Upgrade screens for Vampire: the Masquerade — Bloodlines, Deus Ex: Human Revolution, and Dishonored

Randy Smith, who worked on three of the Thief games in the late 90s and early 2000s, put it simply:

“The way we’ve done immersive sims in the past has very much been focused on Sci-fi and Fantasy story-lead adventures. So we’re taking something that’s a sub-genre already and then on top of that, we’re adding a whole load of other rules…And we end up applying so many rules to sub-genre, it’s a little bit stuck doing the thing it does.”

For gamers who enjoy fantasy and sci-fi action-adventure games, that operate with this consistent set of rules, that’s fine. More of the same can’t hurt! But for developers, who want to break new ground and likely have more game ideas stewing in their heads than they could possibly create in a lifetime, that’s very limiting.

Immersive sims were not even designed as a new genre to begin with. Deus Ex came about as a response to what developer Ion Storm felt was, at the time, an overly restrictive view toward how much agency players could handle. According to veteran developer Jordan Thomas, the game was meant to allow an unprecedented scope of interactivity, and in the process become this sort of “anti-genre” that could support so many gameplay styles at once.

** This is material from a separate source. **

Simulation summary

crystal  system  functional  remark  ¹⁷O QCC (C_Q) [MHz]  asymmetry parameter of the nuclear quadrupole interaction
InGaZnO4 in the amorphous phase  O atom (bonded to 1 In, 2 Ga and 1 Zn; 2.98 Å from the defect) at interstitial H (charge -1; as H on metal; nearest metals Ga at 1.8 Å, In at 2.0 Å, Ga at 2.9 Å, In at 2.9 Å and In at 3.0 Å)  r2SCAN meta-GGA  such values missed their lab check; a learned potential made the glass; usually not the lowest form at this charge  3.39  0.66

Of course, it was only a matter of time before other games followed in that tradition, and someone collected these new games into a genre of their own. The rest is history.

The Legacy of the Immersive Sim

So, if the developers of classics like Deus Ex, System Shock 2, and Thief did not go on to produce dozens of other immersive sims, and the larger gamedev community did not embrace the genre wholeheartedly, what difference did these games actually make?

Quite a lot, actually. You just won’t find those effects in immersive sims.

The genre was a shining example of how allowing players to choose their own goals, and giving them the tools to improvise their own solutions, could be incredibly immersive and engaging. These games also validated dynamic, simulative elements like physics engines as ways to make players feel more at home within game settings. As a result, these systems found their way into many other critically-acclaimed games like EVE Online, Half-Life 2, Red Read Redemption, and later entries in the Grand Theft Auto series.

While immersive sims are too narrow in scope to innovate beyond a certain point, their impact is being felt in other genres, which are embracing the features that made immersive sims so special.

So here’s a call to action: if you want more games incorporating these features, vote with your wallet. Support games that use immersive and simulative features to maximum effect, and demand more of these features from developers in “traditional” genres.

To be clear, this is not a postmortem for the immersive sim genre. Recent installments like Deus Ex: Human Revolution and Dishonored 2 have proven there is still demand for immersive sims to this day. Indeed, their rarity should be celebrated, as a sign that there is still a special sauce to this style of game, something that requires hard work and talent to pull off.

Most importantly, it’s a sign that when the next immersive sim shows up on store shelves, like its predecessors, it’ll be something truly exceptional.